Andrew Chan The Quake

The Quake 八級大地震 命懸一劫 (2018) - Norwegian 


Aka Skjelvet


Reviewed by Andrew Chan (Film Critics Circle of Australia)



The sequel to the hit disaster Norwegian 2016’s The Wave, is a clearly a bigger film with bigger budget to boot. Filmed with comparable Hollywood standards for blockbuster disaster film, think Independent Days and numerous others, the Norwegian is quick to cash in on the prequel success. What happens usually will be a lesser attempt, but Director John Andreas Andersen smartly spent most of the film focusing on character study, family issues, coming to terms with the aftermath of a previous disaster and the struggles of the protagonist own’s mental illness as well as those around him. Making “The Quake” a superior production not just in style, but execution as well and building a crescendo of emotions as the massive CGI earthquake unfolds in the town of Oslo.


Kristoffer Joner is casted perfectly as the protagonist of the film as he captures the character’s struggles with his own internal demons as well as the responsibility of his family after surviving a previous disaster. Joner carries the film with his steady fast and unpredictable nature as by the end of the film, we see a weathered father and husband that came though adversity of pursuing a red flag that nobody believed in. His face of disappointment and shock as his wife (captured excellently by Ane Dahl Torp) falls to her impending death during the disaster shows an infernal of emotions. Child actor Edith Haagenrud-Sande playing the determined daughter end up with the crucial role having to overcome one obstacle after another to survive. 
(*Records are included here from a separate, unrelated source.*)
At the ML-r²SCAN level, MgBa₇O₈ (Cm) shows an average linear thermal expansion coefficient at room temperature of 14 10⁻⁶/K. According to ML-r²SCAN, TiRh₃Ga₃ (010) (Cmcm) has a vacuum work function of 4.4 eV. At the ML-r²SCAN+rVV10 with HSE06 band edges level, the Y(0001)/ML PtSe₂ junction (remark: this method failed a lab check) shows an n-SBH of 1.2 eV. According to an ML model of the study of a defect (r²SCAN, against HSE06's band edges), silicon at the phosphorus position in ordered In₀.₅Ga₀.₅P (P4̄m2) (remark: further charges may be stable) has an E_form (mid-gap Fermi level, growth conditions favoring the defect) of 0.8 eV. According to ML-r²SCAN, Na₁₅Be₄Ga₇Sn₄O₃₀ (P1) has a modulus of rigidity of 43 GPa. At the ML-r²SCAN level, Sr₄La₂MgAl (P4mm) shows an ω_p of 1.9 eV. At the ML-HSE06 + spin-orbit coupling level, the InₓGa₁₋ₓN (x = 0.375)/MgₓZn₁₋ₓO (x = 0.125) interface, pseudomorphic on ZnO(101̄0) (remark: this method failed a lab check) shows a valence band offset (In₀.₃₇₅Ga₀.₆₂₅N relative to Mg₀.₁₂₅Zn₀.₈₇₅O) of 0.3 eV. At the ML-r²SCAN+rVV10 with HSE06 band edges level, the monoclinic LuNbO₄(010)/hexagonal PbI₂(0001) heterojunction shows a valence band offset (LuNbO₄ relative to PbI₂) of -2.0 eV. According to ML-HSE06, F on S's site in HfSeS (P-3m1) (remark: further charges may be stable) has a transition level ε(+/0) measured from the VBM of 1.4 eV. According to ML-HSE06, indium oxychloride (Pmmn) has an electronic part of the relative permittivity (ε_el) of 3.3. According to ML-r²SCAN, a pair of In_Pt and Pt_In antisite defects in Sm₁₁Pt₄In₉ (Cmmm) (charge: 0) has an antisite pair formation energy (nearby sites) of 1.2 eV. At the ML-r²SCAN level, a film of crystalline W₃Al on amorphous HfO₂ (remark: a learned potential made the glass) shows a work of adhesion W_ad for rigid separation of 3.0 J m-2.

Approximate values from a learned model for possibly hypothetical materials:

FeTeSe (space group P2_12_12_1), interchange of one Te atom and one Se atom, charge: 0
functional: ML-r²SCAN+rVV10
defect formation energy E_form of a closely spaced antisite pair: 0.18 eV

Sr2CaB6O12 (space group R-3), interchange of one Sr atom and one Ca atom, charge: 0
functional: ML-r²SCAN
defect formation energy E_form of a closely spaced antisite pair: 0.35 eV

V2AlN (space group P6_3/mmc), interchange of one Al atom and one V atom, charge: 0
functional: ML-r²SCAN
defect formation energy E_form of a closely spaced antisite pair: 2.10 eV

ZrGa3 (space group I4/mmm), interchange of one Ga atom and one Zr atom, charge: 0
functional: ML-r²SCAN
defect formation energy E_form of a closely spaced antisite pair: 2.64 eV

Na5H29I2O24 (space group P2), interchange of one H atom and one Na atom, charge: 0
functional: ML-r²SCAN
defect formation energy E_form of a closely spaced antisite pair: 0.91 eV

strontium pyroniobate (space group Cmc2_1), interchange of one Sr atom and one Nb atom, charge: 0
functional: ML-r²SCAN
defect formation energy E_form of a closely spaced antisite pair: 3.46 eV

CaGe2S5 (space group P-1), interchange of one Ca atom and one Ge atom, charge: 0
functional: ML-r²SCAN
defect formation energy E_form of a closely spaced antisite pair: 2.51 eV

Rb2PbHgO4 (space group C2), interchange of one Pb atom and one Rb atom, charge: 0
functional: ML-r²SCAN
defect formation energy E_form of a closely spaced antisite pair: 1.66 eV

copper diselenite (space group C2/c), interchange of one Cu atom and one O atom, charge: 0
functional: ML-r²SCAN+rVV10
defect formation energy E_form of a closely spaced antisite pair: 3.68 eV

Mg6Ir2Hf (space group P-3m1), Ir and Hf on each other's sites, charge: 0
functional: ML-r²SCAN
defect formation energy E_form of a closely spaced antisite pair: 2.21 eV

MgCdZn2S4 (space group I-42m), interchange of one Cd atom and one Zn atom, charge: 0
functional: ML-r²SCAN+rVV10
defect formation energy E_form of a closely spaced antisite pair: -0.05 eV

NiPd3As2 (space group Ibam), interchange of one As atom and one Pd atom, charge: 0
functional: ML-r²SCAN
defect formation energy E_form of a closely spaced antisite pair: 2.18 eV

chromium nitride (space group P6_3mc), interchange of one Cr atom and one N atom, charge: 0
functional: ML-r²SCAN
defect formation energy E_form of a closely spaced antisite pair: 11.00 eV

Nb6ZnC3Sb2 (space group Cmcm), interchange of one Sb atom and one Nb atom, charge: 0
functional: ML-r²SCAN
defect formation energy E_form of a closely spaced antisite pair: 4.65 eV

Y2Al4O9 (space group Pbam), interchange of one Al atom and one Y atom, charge: 0
functional: ML-r²SCAN
defect formation energy E_form of a closely spaced antisite pair: 2.97 eV

copper germanium telluride (space group Imm2), interchange of one Cu atom and one Ge atom, charge: 0
functional: ML-r²SCAN
defect formation energy E_form of a closely spaced antisite pair: 0.93 eV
# Learned estimates of DFT results

ML-DFT-r2SCAN gives a dilute Pt solute in Hf (space group P63/mmc) a heat of solution from its element of -0.97 eV. ML-DFT-r2SCAN predicts that B at infinite dilution in Zr (space group P6₃/mmc) has a heat of solution from its element of 0.12 eV.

Formula  Space group  Functional  Longitudinal acoustic velocity [km s⁻¹]
tetragonal Hf3CrTa4  P4/mmm  ML-r2SCAN  3.97
rhombohedral Al3Zn5Sb2Pt5  R3  ML-r2SCAN  4.34
orthorhombic WTl2O4  Pnma  ML-r2SCAN  2.07
tetragonal RhNb8  I4/mmm  ML-r2SCAN  5.42
trigonal IrSc2BaSi  P-3  ML-r2SCAN  3.93
orthorhombic Li2SiSeS2  Cmc21  ML-r2SCAN  4.98
CdY2O4  Fd-3m  ML-r2SCAN  6.00
tetragonal RhTiCr2  I4/m  ML-r2SCAN  5.72
orthorhombic Cu3Mg4Sr2Sb  Cmc21  ML-r2SCAN  4.15
tetragonal Sc4Fe8Nb  I4/mmm  ML-r2SCAN  5.70
rhombohedral ZrY2PbO6  R3  ML-r2SCAN  5.55
Li2MgSnSe4  I-42m  ML-r2SCAN  3.75
monoclinic K3TeF7  Cm  ML-r2SCAN  3.53
hexagonal Mg2Sr  P63/mmc  ML-r2SCAN  4.65
monoclinic V2FeKO7  P21  ML-r²SCAN+U  5.11
monoclinic SrHfAs2O8  C2/m  ML-r2SCAN  4.54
Q: What does ML-r2SCAN+rVV10 give for CrB4(001) (Pnnm) on NbPd3(001) (I4/mmm) (remark: this method failed a lab check)?
A: The work of separation is 4.88 J/m².

Q: What does ML-r2SCAN+rVV10 give for Ti2Zn2Te5W4Se9 (space group C2) (remark: without LO-TO splitting)?
A: The highest optical phonon frequency at Γ is 319 1/cm.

Predictions of a model fitted to DFT for possibly hypothetical materials.

Compound & Symmetry & Functional & Work function [eV] \\
\hline
(001)-oriented Ag3TeSe2 surface & Imm2 & ML-DFT (r2SCAN) & 5.39 \\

Predictions of a model fitted to DFT:

Nb6GaTa (space group Pm-3) by ML-r2SCAN meta-GGA -> ε2^inter(2 eV) 26.7
AgTl (space group #194) by ML-r2SCAN meta-GGA -> ε2^inter(2 eV) 12.0
ZrNiSi2 (space group P4/nmm) by ML-r2SCAN meta-GGA -> ε2^inter(2 eV) 20.2
Al3Pd4In4 (space group #217) by ML-r2SCAN meta-GGA -> ε2^inter(2 eV) 28.8
Pt3Ge (space group I4/mmm) by ML-r2SCAN meta-GGA -> ε2^inter(2 eV) 33.5
AgMo2Pd (space group #141) by ML-r2SCAN meta-GGA -> ε2^inter(2 eV) 29.4
YCaPt2Zn2 (space group #164) by ML-r2SCAN meta-GGA -> ε2^inter(2 eV) 14.3
Ca8Ga2Mo4N5 (space group #129) by ML-r2SCAN meta-GGA -> ε2^inter(2 eV) 11.7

Within ML-r2SCAN + SOC, Ba5 Ca1 Ce3 S12 [I-42d] is found to have a valence-band spin-splitting coefficient α of 0.0561 eV Å.
Fr2NaF3 [Cmcm] was studied in ML-r2SCAN + SOC, where its valence-band spin-splitting coefficient α equals 0.0000 eV Å.
C14H17N3O5 [P-1] was studied in ML-r2SCAN + SOC, where its valence-band spin-splitting coefficient α equals 0.0000 eV Å.
Within ML-r2SCAN + SOC, Ca6YMg3RhO12 [R-3c] is found to have a valence-band spin-splitting coefficient α of 0.0000 eV Å.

formula & symmetry & system & functional & isotopically pure lattice thermal conductivity [W/(m K)] \\
\hline
SrLaGaO4 & P212121 & at 300 K & ML-r²SCAN & 2.5 \\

{"compound": "Ba2 Si1 (101)", "space_group": "Pnma", "system": "from the bulk band edges", "method": "ML-HSE06 hybrid DFT", "ionisation energy [eV]": 2.27}
{"compound": "Cu2 Na2 Se4 Th1 (131)", "space_group": "C2/m", "system": "from the bulk band edges", "method": "ML-r2SCAN meta-GGA", "ionisation energy [eV]": 4.39}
crystal, space group, system, method, energy required to interchange two atoms on nearby lattice sites [eV]
La2Co4Ge3As, P4mm, "La and Co on each other's sites, charge: 0", ML-r2SCAN meta-GGA, 4.44
cubic CaAg, "Pm-3m, No. 221", "(Ca_Ag + Ag_Ca) defect complex, charge: 0", ML-r2SCAN meta-GGA, 1.75
monoclinic Sr2Ga6Fe3Ge7, "C2/c, No. 15", "(Ga_Ge + Ge_Ga) defect complex, charge: 0", ML-r2SCAN meta-GGA, 0.13
monoclinic Hf6N5, "C2/m, No. 12", "(Hf_N + N_Hf) defect complex, charge: 0", ML-r²SCAN+rVV10, 8.88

# ML estimates for real and hypothetical materials (not calculations)

## tetragonal Ga₂SiS [I4̄2d, no. 122], (102) surface
an ML model of the study of adsorption in HSE06 (starting from r2SCAN+rVV10's structures) results
adsorption energy of O by HSE06: -0.12 eV

## monoclinic Sr-Ir-Ga compound Sr₄Ir₂Ga₃ [P2₁/m, no. 11], (100) surface
ML-RPBE results
adsorption energy of OH by RPBE: -1.70 eV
# Estimates from a network trained on simulations for known or invented materials (not first-principles results)

magnesium molybdenum oxide (MgMo$_2$O$_4$) (I-4m2), substitutional niobium on the molybdenum site (Nb$_{Mo}$) / ML-r²SCAN (remark: further charges may be stable) / charge-state transition level (0/-) referenced to the VBM: 2.14 eV
hafnium titanium nitride (Hf$_3$Ti$_3$N$_5$) (C2/m), (101) surface / ML-r²SCAN / specific surface energy: 1.69 J/m^2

| Compound | Space group | System | Method | Result |
|---|---|---|---|---|
| Fe₄GaNiTa₂ | P4/nmm, tetragonal | - | ML-DFT (r2SCAN) | reflectivity (650 nm) 53.8 % |
| CsCuO (100) (Cmcm)/CuAlTe₂ (110) (I-42d) interface | - | - | ML-r2SCAN+rVV10 | dipole potential step across the interface -1.92 eV |
| Au₂F₈Sr | Cm, monoclinic | - | ML-DFT (r2SCAN) | electron effective mass me* along the c direction 3.9 mₑ |
| In₀.₂₅Ga₀.₇₅Sb/AlSb heterojunction grown on In₀.₂₅Al₀.₀₆₂₅Ga₀.₆₈₇₅As(110) | - | - | ML-HSE06 with spin–orbit coupling | estimated band gap of AlSb 0.76 eV |
| CuH₆Th | R-3m, rhombohedral | - | ML-r2SCAN shifted to the HSE06 gap | no(589 nm) 3.09 |
| IO₅Pb₂ | C2, monoclinic | - | ML-r2SCAN shifted to the HSE06 gap | long-wavelength refractive index 2.20 |
| Co₅Ga₄Sr₂ | Fmmm, orthorhombic | - | ML-DFT (r2SCAN) | real dielectric function ε1(633 nm) -2.0 |
| Hf2Rh3Si4 | Cmce | - | ML-DFT (r2SCAN) | interband part of Im ε(ω) at a photon energy of 1.5 eV 23.4 |
| TaB₂ (10-11) (P6/mmm)/Ac (110) (Fm-3m) interface | - | - | ML-r2SCAN+rVV10 | work function difference (TaB₂ minus Ac) 1.74 eV |
| Cs₂S (caesium sulfide) | Fm-3m, cubic | (110) face | ML-r2SCAN+rVV10 | estimated band gap at the surface 1.96 eV |
| LaPdZn₁₁ | C2/m, monoclinic | - | ML-DFT (r2SCAN) | reflectivity at the dip 63.1 % |
| AlCaCo₆Ga₂Hf₂Si₆ | Cmmm, orthorhombic | - | ML-DFT (r2SCAN) | universal anisotropy index A^U 0.217 |
| CaPZr | P4/nmm, tetragonal | - | ML-r2SCAN+rVV10 | luminous transmittance of a 10 nm thick film 42.7 % |
| HfAu4N5 | P4/mmm | - | ML-DFT (r2SCAN) | lowest volume plasmon energy Ep 9.7 eV |
| IrVZn₄ | Pmma, orthorhombic | - | ML-DFT (r2SCAN) | CIELAB lightness L* 77.8 |
| Cu₂Sc₂Zn | Immm, orthorhombic | - | ML-DFT (r2SCAN) | maximum plasma frequency 4.93 eV |
| P63/mmc Nb2GaC(0001) on P63/mmc Ti2GaN(0001) | - | - | ML-r2SCAN+rVV10 | work function difference (Nb₂GaC minus Ti₂GaN) -0.09 eV |
| Cu₃Hf₈ | C2/m, monoclinic | - | ML-DFT (r2SCAN) | absorptance averaged over the solar spectrum in the opaque limit 40.3 % |
| LaLiSeSrTe₂ | Cmcm, orthorhombic | - | ML-r2SCAN with spin–orbit coupling | energy separation of the spin-split valence bands 0.00 meV |
| PuMn2Si2 | I4/mmm | - | ML-DFT (r2SCAN) | real dielectric function ε1(633 nm) 4.7 |
| Ru₂Zr | R-3m, rhombohedral | - | ML-DFT (r2SCAN) | interband part of Im ε(ω) at a photon energy of 1.5 eV 52.1 |
| Mo (110) (Im-3m)/Ti₂GaC (0001) (P6₃/mmc) interface | - | - | ML-r2SCAN+rVV10 | work function difference (Mo minus Ti₂GaC) -0.09 eV |
| Er₂O₉S₃ | P-1, triclinic | at 300 K | ML-DFT (r2SCAN) | lattice thermal conductivity κl in the c direction 1.82 W m⁻¹ K⁻¹ |
| polar orthorhombic hafnia-structured ZrO₂ (100)–Mo (110) interface | - | - | ML-r2SCAN+rVV10 | interfacial separation 1.47 Å |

Surrogate-model predictions for known or invented materials.

Task: estimate the ML-r2SCAN result for MnRu7Ti6(0001) (No. 148).
Answer: vacuum work function 3.95 eV

Q: What does ML-r2SCAN give for Al2Ca2S2SiZn3(101) (No. 139)?
A: The vacuum work function is 3.35 eV.

Q: What does ML-r2SCAN give for Co2Ir2Sr(103) (No. 139)?
A: The vacuum work function is 3.66 eV.

Task: estimate the ML-r2SCAN result for Ba4Mg3(10-14) (No. 166).
Answer: vacuum work function 2.43 eV

Q: What does ML-r2SCAN give for B6Zr5(010) (No. 65)?
A: The vacuum work function is 3.48 eV.

Q: What does ML-r²SCAN+rVV10 give for Cu8In3Zr(11-20) (No. 160)?
A: The vacuum work function is 4.48 eV.

Task: estimate the ML-r2SCAN result for the (010) surface of Ca2PdCoSn4 (Amm2).
Answer: vacuum work function 3.92 eV

Q: What does ML-r2SCAN give for Ag2AuIn(010) (No. 47)?
A: The vacuum work function is 4.37 eV.

Task: estimate the ML-r²SCAN+rVV10 result for BrK6S(20-1) (No. 12).
Answer: vacuum work function 2.33 eV

Task: estimate the ML-PBEsol result for the (21-31) surface of Y2V2SbSe (R-3m).
Answer: vacuum work function 3.32 eV

Task: estimate the ML-PBEsol result for the (110) surface of MgTl2 (I4/mmm).
Answer: vacuum work function 3.73 eV

Task: estimate the ML-r2SCAN result for Sn2W(22-43) (No. 180).
Answer: vacuum work function 4.29 eV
# Machine-learning estimates for known or invented materials (not simulated directly)

RbIr2B2 [I4/mmm] | ML-r2SCAN+rVV10 | shear modulus μ 43.3 GPa
ordered PtTe0.5Se0.5 [R3m, No. 160] | ML-r²SCAN | estimated energy band gap 0.00 eV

ML estimates for possibly hypothetical materials (not first-principles results).

Calculations on cubic LuCo2 in Fd-3m with ML-r2SCAN meta-GGA yield a charge-current spin polarization P_j of 38 %.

All in all, “The Quake” is easily an international success story as it does not simply go the Hollywood route of CGI effects dominating the people of the film. What we get is a deep character study that allows the audience to connect and understand the anguish and frustrations of the characters and their situation. There is a multi dimensional arc about the film that makes it complicated enough for us to indulge in our deeper emotions as the disaster unfolds. The spectacle of the disaster is big and impressive, especially on a big screen. Given the success of “The Quake” and “The Wave”, I look forward to a deeper character study of how the family reacts in the aftermath of losing their mother in this episode.